Chemistry freshman Zach Denado has a different opinion on the new smoking ban.

“I think that the whole smoke ban is pretty ridiculous, to be honest,” Denado said, sitting at one of the former designated smoking benches with a cigarette in hand. “Last year when we did have designated smoke areas, they actually had some sort of control over where we were going to smoke, and people did respect it. We had ashtrays and we used them.”

Denado said now that designated smoking areas, along with the ashtrays, are gone, people are going to smoke wherever they want and leave their cigarette butts on the ground.

According to SDSU Chief Communications Officer Greg Block, if people are concerned with the discarded cigarette butts they can contact facilities services via their Work Control Center email to have the area cleaned up.

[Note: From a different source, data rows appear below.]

Calculated properties

## InPO4 [C222_1, No. 20]
r²SCAN results
average net Bader charge per In atom: 2.06 e
average net Bader charge per P atom: 3.88 e
average net Bader charge per O atom: -1.49 e

## La2CdSi2 [P4/mbm]
r²SCAN results
average net Bader charge per La atom: 1.37 e
average net Bader charge per Cd atom: -0.38 e
average net Bader charge per Si atom: -1.18 e

## CaLaPd4Ge2 [P-6m2, No. 187]
r²SCAN results
average net Bader charge per Ca atom: 1.43 e
average net Bader charge per La atom: 1.61 e
average net Bader charge per Pd atom: -0.71 e
average net Bader charge per Ge atom: -0.10 e

## C15H12BrNO2S [P-1, No. 2]
r²SCAN+rVV10 results
average net Bader charge per C atom: 0.19 e
average net Bader charge per H atom: 0.05 e
average net Bader charge per O atom: -1.18 e
average net Bader charge per N atom: -1.31 e
average net Bader charge per S atom: 0.25 e
average net Bader charge per Br atom: -0.10 e

## Sr3Pa2PuP6 [C2/m, No. 12]
r²SCAN+rVV10 results
average net Bader charge per Sr atom: 1.41 e
average net Bader charge per Pa atom: 1.98 e
average net Bader charge per Pu atom: 1.58 e
average net Bader charge per P atom: -1.63 e

## LiV2I6 [C2]
r²SCAN+U+rVV10 results
average net Bader charge per Li atom: 0.90 e
average net Bader charge per V atom: 1.33 e
average net Bader charge per I atom: -0.59 e

## Pd3Ag2Zn [Cmmm, No. 65]
r²SCAN results
average net Bader charge per Pd atom: -0.23 e
average net Bader charge per Ag atom: 0.09 e
average net Bader charge per Zn atom: 0.52 e

## Ca2YHfBi4 [P2/m, No. 10]
r²SCAN+rVV10 results
average net Bader charge per Ca atom: 1.39 e
average net Bader charge per Y atom: 1.67 e
average net Bader charge per Hf atom: 1.57 e
average net Bader charge per Bi atom: -1.51 e

## ZnNi(CN)4 [P42/mcm]
r²SCAN results
average net Bader charge per Zn atom: 1.39 e
average net Bader charge per Ni atom: 0.80 e
average net Bader charge per C atom: 0.92 e
average net Bader charge per N atom: -1.47 e

## BaPt5Ga3 [Cmcm]
r²SCAN results
average net Bader charge per Ba atom: 1.37 e
average net Bader charge per Pt atom: -0.69 e
average net Bader charge per Ga atom: 0.70 e

## Li4Pd3 [I4/mmm]
r²SCAN results
average net Bader charge per Li atom: 0.84 e
average net Bader charge per Pd atom: -1.12 e

## Ti4Mn2Zn3C3 [C2/c, No. 15]
r²SCAN results
average net Bader charge per Ti atom: 1.53 e
average net Bader charge per Mn atom: 0.66 e
average net Bader charge per Zn atom: -0.64 e
average net Bader charge per C atom: -1.84 e

## Zr4SnC3 [P6_3/mmc, No. 194]
r²SCAN results
average net Bader charge per Zr atom: 1.81 e
average net Bader charge per Sn atom: -0.99 e
average net Bader charge per C atom: -2.09 e

## calcite LuBO3
r²SCAN results
average net Bader charge per Lu atom: 2.30 e
average net Bader charge per B atom: 2.42 e
average net Bader charge per O atom: -1.57 e

## Nb6Cr5Fe [Immm, No. 71]
r²SCAN results
average net Bader charge per Nb atom: 0.44 e
average net Bader charge per Cr atom: -0.33 e
average net Bader charge per Fe atom: -0.97 e

## Ni(IO3)2·4H2O [P2_1/c, No. 14]
r²SCAN+rVV10 results
average net Bader charge per Ni atom: 1.39 e
average net Bader charge per H atom: 0.64 e
average net Bader charge per I atom: 2.68 e
average net Bader charge per O atom: -1.19 e

## RhPtCu3 [C2/m, No. 12]
r²SCAN results
average net Bader charge per Rh atom: -0.13 e
average net Bader charge per Pt atom: -0.38 e
average net Bader charge per Cu atom: 0.17 e

## BaGdNiFeO5 [P4mm]
r²SCAN+U results
average net Bader charge per Ba atom: 1.56 e
average net Bader charge per Gd atom: 2.16 e
average net Bader charge per Ni atom: 1.23 e
average net Bader charge per Fe atom: 1.78 e
average net Bader charge per O atom: -1.35 e

## Ca2GaAl [P4/mmm]
r²SCAN results
average net Bader charge per Ca atom: 1.29 e
average net Bader charge per Ga atom: -1.34 e
average net Bader charge per Al atom: -1.23 e

## Rb2CaCdAs2 [P-4m2, No. 115]
r²SCAN+rVV10 results
average net Bader charge per Rb atom: 0.73 e
average net Bader charge per Ca atom: 1.36 e
average net Bader charge per Cd atom: 0.24 e
average net Bader charge per As atom: -1.53 e

## PbS [P2_1/m, No. 11]
r²SCAN+rVV10 results
average net Bader charge per Pb atom: 0.98 e
average net Bader charge per S atom: -0.98 e

## Y6Al2C [Fm-3m, No. 225]
r²SCAN results
average net Bader charge per Y atom: 1.29 e
average net Bader charge per Al atom: -2.33 e
average net Bader charge per C atom: -2.42 e

## Mg2B2O5 [P1]
r²SCAN results
average net Bader charge per Mg atom: 1.77 e
average net Bader charge per B atom: 2.43 e
average net Bader charge per O atom: -1.68 e

## Cs2MnZr3O8 [R3m]
r²SCAN+U results
average net Bader charge per Cs atom: 0.87 e
average net Bader charge per Mn atom: 1.50 e
average net Bader charge per Zr atom: 2.62 e
average net Bader charge per O atom: -1.39 e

SDSU created a website to provide students, faculty and staff with a resource to find out more about the new policy. It encourages members of the SDSU community to engage in “direct, honest, and supportive communication” when addressing the issue. If social enforcement does not work, the University has the authority under state law to issue fines to violators. The fines will not be more than $100, Block said.

“It may take some time for people to get used to the fact that smoking is no longer allowed on campus,” Eadie said. “I think you’ll find that people will comply, for the most part, much more quickly than you might expect.”

CSU Director of Public Affairs Mike Uhlenkamp said the goal is to have 100 percent smoke-free policies implemented on all CSU campuses. As of now it is a work in progress, he said. Uhlenkamp said it is up to each individual university to go “above and beyond” with the implementation of their policies.